The cover of the biography, "Macho Man: The Untamed, Unbelievable Life of Randy Savage

“Deep down Randy Poffo always knew there was a Plan B.”

What I Liked: It’s about the Macho Man. Duh. Of course I’m going to love it. His wrestling and promo work (a promo, for those unfamiliar with wrestling terminology, is when a wrestling personality takes a microphone and speaks to the crowd, either live or pre-recorded, to hype up their match) was years ahead of its time, and many wouldn’t recognize it until now. It holds up, and is iconic in a way that has aged. to set the standard for the oddity of what pro wrestling is. Finkel, to his immense credit, never talks it down and always speaks about it as the art form that it is.

What I Noticed: You hear stories about pro wrestlers, the really famous ones, that sometimes make them seem larger than the fictional personas they portray in the ring. To hear some of the tales of Randy, the raw ones, the real ones, is more interesting to me than the supposedly outrageous tales that linger in the locker room.

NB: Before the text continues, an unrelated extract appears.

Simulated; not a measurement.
{"formula": "K3NbSe4", "space_group": "Pnma", "property": "point defect", "of": {"defect": "As on Se's site", "site": ["Se", "4c", 0.4824, 0.25, 0.0848]}, "method": {"name": "HSE06 supercell at one k-point, with the atoms held where r²SCAN+rVV10 left them after a search in PBEsol, and corrected for its size", "program": "VASP 6.6.1, with our DFT code for the band gap and the permittivities, and pydefect 0.10.1 for the correction", "known_error": "Only two deep acceptors' levels were checked, which were 0.06 and 0.13 eV deeper than measured; it binds localised holes less deeply than our study in r²SCAN, by up to 2 eV in the widest gaps."}, "notes": ["Charges from +1 to −1 were calculated, in a supercell of 64 atoms whose images lie 13.6 Å apart. There, at one mean-value k-point, away from Γ, VASP relaxed 13 defect structures with PBEsol, and then, with r²SCAN+rVV10, the best at each charge that the defect held. A relaxation stops, often at its first step in the second functional, once it is predicted to gain under 4 meV more in the first or 8 meV in the second, and that gain is counted. One that runs out of steps may have up to 50 meV left. The size correction (after Kumagai and Oba) uses a static permittivity of 6.9 to 10.8 by axis. Of three sites it is on the one that is lowest at a charge of −1, by 0.02 and 0.05 eV in PBEsol. Its other charges were started only there, and on another site its levels may differ.", "Only the nearest neighbours are listed, so longer bonds may be left out.", "The remaining notes are on the crystal's structure and ground state.", "The gap in r²SCAN+rVV10 is typically 20 to 30% too narrow, by our tests."], "caution": "Some of these results are doubtful; see the notes after them.", "structure": {"cell": {"a": 9.597, "b": 11.005, "c": 9.659}, "sites": [["K", "4c", 0.1298, 0.25, 0.0886], ["K", "8d", 0.0562, 0.5457, 0.2923], ["Nb", "4c", 0.2122, 0.25, 0.5156], ["Se", "4c", 0.19, 0.25, 0.7624], ["Se", "4c", 0.4824, 0.25, 0.0848], ["Se", "8d", 0.1657, 0.5698, 0.9479]], "relaxed_in": "r²SCAN+rVV10", "starting_structure": "a calculated one from the Materials Project"}, "values": {"host_band_gap_eV": 2.66, "stable_charges": [0, -1], "further_charges_may_be_stable": true, "transition_levels": [{"charges": "0/-1", "above_valence_band_eV": 1.2, "below_conduction_band_eV": 1.46}]}, "ground_state": {"method": "r²SCAN+rVV10", "program": "our DFT code", "energy_above_hull_meV_per_atom": 0, "magnetic_order": "none"}, "notes_on_the_results": {"notes": ["VASP then ran HSE06 on three of the defect's structures and on the perfect cell, with the atoms held. Those are the states that were stable in r²SCAN or might become so, and the hybrid hasn't tested any other charge. The valence-band top is the perfect cell's highest level, moved by r²SCAN's step from its k-point to the true top, and the gap of 2.7 eV is HSE06's by our DFT code.", "As the Fermi level rises through the gap, the defect's charge goes from 0 to −1. (0/−1) lies 1.20 eV above the valence-band top and 1.46 eV below the conduction-band bottom. No positive state was found to be stable in the gap (but no starting structure put a second hole into the first one's distortion).", "Counting from the valence-band top, the study from r²SCAN+rVV10's energies, in the same gap, has (0/−1) at 1.49 eV. That study's energy at a charge of 0 isn't plain r²SCAN's, whose self-interaction tends to spread a carrier. The trapped hole's energy is taken from its orbital, as calculated in the same structure without that carrier.", "At a charge of −1, it has 1 Nb at 2.38 Å, where Se had 1 Nb at 2.41 Å. At a charge of 0, with one unpaired electron and 52% of the atoms' spin on one As, it has 1 Nb at 2.44 Å and 1 K at 3.35 Å, where Se had 1 Nb at 2.41 Å and 1 K at 3.38 Å.", "With self-interaction taken out, the study in r²SCAN traps a hole 1.49 eV from the valence-band top, at a charge of 0. Methods can differ by half an eV or more on such a carrier, even on one structure.", "HSE06 often makes so wide a gap too narrow, by a few tenths of an eV or, in the widest, by over 2 eV, so levels may lie further from one edge or both than is given, and one just inside the true gap may be missed."]}, "run_times": {"this_property": ["Our DFT code, r²SCAN single point (32 atoms, 8 k-points): 24 s on 4 vCPUs (AMD EPYC).", "Our DFT code, r²SCAN single point (32 atoms, 36 k-points): 13 s on 16 vCPUs (AMD EPYC).", "Our DFT code, r²SCAN single point with band energies, 2 runs (32 atoms): 9 s (3×3×3 k-mesh, bands at 4 k-points) and 27 s (8 k-points, bands at 46 k-points) on 16 vCPUs (AMD EPYC).", "Our DFT code, r²SCAN single point with band energies (32 atoms, 8 k-points, bands at 4 k-points): 27 s on 4 vCPUs (AMD EPYC).", "Our DFT code, HSE06 single point (32 atoms, 4 k-points): 3.0 min on 32 vCPUs (Intel Xeon).", "Our DFT code, r²SCAN DFPT Γ-point phonons, permittivity and Born charges with their ground state (32 atoms, 3×3×3 k-mesh, further k-points of its own for the field's response): 7.2 min on 16 vCPUs (Intel Xeon).", "pydefect, finite-size charge corrections, 20 runs: 1 to 3 s each on 4 vCPUs (AMD EPYC), summing to 47 s.", "Its runs, timed or not, include those on the perfect crystal, and the semilocal search for the defect's structures."]}}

Hearing how he took his baseball bats to a tree after being cut from his team was the most raw, real, relatable thing in a very unrelatable life.

What I Learned: The importance of how those around you influence you more than you could think. To see how the Poffos, as a unit, were so closely connected, and we don’t get the Macho Man, and by extension his influence on our culture at large, without his father’s determination to do 5,000+ sit-ups.